===== EXERCISE TEXT

Re: [RavenDB] RavenDB Memory Usage

861 views
Skip to first unread message

Oren Eini (Ayende Rahien)

unread,
Jul 2, 2012, 5:17:44 AM7/2/12
to rav...@googlegroups.com
Hi,
This is expected, RavenDB need to go over all of the documents in the database in order to index them.
It attempts to balance between memory usage an indexing performance.

You can control it by specifying 
Raven/MaxNumberOfItemsToIndexInSingleBatch (default is 131,072)
And:
Raven/AvailableMemoryForRaisingIndexBatchSizeLimit (default is 768 MB)

It shouldn't consume all RAM, however. And it certainly shouldn't be paging.
Note that this happening on collections is consistent with you not having the default Raven/DocumentsByEntityName index.

Long shut down times are likely because of the high batch size that it has during heavy indexing.

There is something strange going on, it should NOT be taking all RAM and it should NEVER force paging.

What is the size of your documents? How many documents do you have? 
How does it behave when you are not introducing a new index?




On Mon, Jul 2, 2012 at 11:54 AM, ErikHeemskerk <erik.he...@integrace.nl> wrote:
I'm trying to migrate an existing application to RavenDB, and I've started migrating data to RavenDB. The database now contains about a quarter of a million documents, of varying types and sizes. The entire database is about 4 GB. When I create an index on documents of a collection that contains only 600-ish documents, all of which are pretty small, RavenDB's memory usage starts ballooning, until it consumes about 16 GB (the amount of RAM I have in my dev machine), Windows starts paging and everything grinds to a screeching halt. Then, when I try to stop RavenDB (it runs as a Windows service), it takes literally tens of minutes for it to shut down and my machine to recover. During shutdown, memory usage keeps increasing. More recently, this ballooning behavior has also started occurring when I just open the database and try to access the 'Collections' view from the studio.

I'm running RavenDB build 960 as a Windows service. It's basically an OOB installation, except that I've created a separate database for the application.

==========

## WHAT YOU WILL DO
Using the thread on RavenDB memory usage, what are the answers to these?
(a) What is the default value of Raven/MaxNumberOfItemsToIndexInSingleBatch?
(b) To what does the reply attribute the long shut down times?
(c) Which build of RavenDB is ErikHeemskerk running?

===== ENTRIES PROVIDED

Relaxed structures from a DFT study of interstitial H near the interface of monoclinic HfO2(001) on amorphous SiO2

They can include metastable forms and reference structures, such as a clean host or a free molecule. Learned potentials proposed many of the starting structures, and made any amorphous part.

A periodic cell (HHf50O178Si39, charge -1), relaxed in r2SCAN:
268
Lattice="11.4649 0 0 0.1224 11.5557 0 0 0 26.6217" pbc="T T T"
O 0.533 4.067 0.049
O 10.494 1.82 0.1
O 2.876 8.629 0.083
O 7.935 8.82 0.11
O 3.449 11.305 0.081
O 1.166 6.72 0.191
O 6.156 4.151 0.298
O 2.777 2.28 0.507
O 9.646 5.283 0.524
O 0.585 9.298 0.504
O 7.45 0.233 0.626
Hf 5.674 11.389 0.698
O 5.449 7 0.758
Hf 3.538 6.767 0.956
Hf 9.993 9.003 0.976
Hf 0.78 2.218 1.221
Hf 7.762 4.476 1.24
Hf 9.123 0.771 1.403
Hf 4.731 3.18 1.388
Hf 2.407 10.083 1.547
Hf 0.136 5.571 1.582
O 3.611 4.881 1.742
Hf 6.823 7.969 1.68
O 1.191 0.299 1.767
O 8.311 2.671 1.799
O 5.859 9.71 1.886
O 10.631 7.34 1.993
O 5.477 1.43 2.36
O 10.133 10.673 2.394
O 0.917 3.758 2.539
O 7.751 6.149 2.459
O 3.294 8.342 2.56
O 10.816 1.732 2.734
O 8.616 8.655 2.719
O 6.298 4.004 2.819
O 1.688 6.262 2.807
O 3.866 10.955 2.764
O 3.552 2.842 3.23
O 10.336 5.105 3.229
O 8.15 0.547 3.287
O 1.254 9.725 3.269
O 5.895 7.567 3.498
Hf 7.147 2.281 3.692
Hf 2.623 4.606 3.7
Hf 9.498 6.959 3.713
Hf 4.841 9.338 3.75
Hf 0.338 11.546 3.657
Hf 3.978 1.04 4.032
Hf 1.779 7.92 4.133
Hf 8.67 10.286 4.103
Hf 10.864 3.338 4.158
Hf 6.324 5.671 4.179
O 1.942 0.774 4.398
O 6.657 10.022 4.449
O 8.858 3.031 4.493
O 4.327 5.377 4.466
O 11.233 7.549 4.551
O 5.873 1.3 5.032
O 10.555 10.537 5.043
O 1.318 3.621 5.095
O 8.231 5.914 5.113
O 3.655 8.236 5.152
O 11.154 1.453 5.328
O 4.377 10.714 5.341
O 6.606 3.765 5.383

==========

## FINISHED TASK
(a) 131,072
(b) Most likely the high batch size that RavenDB has during heavy indexing
(c) Build 960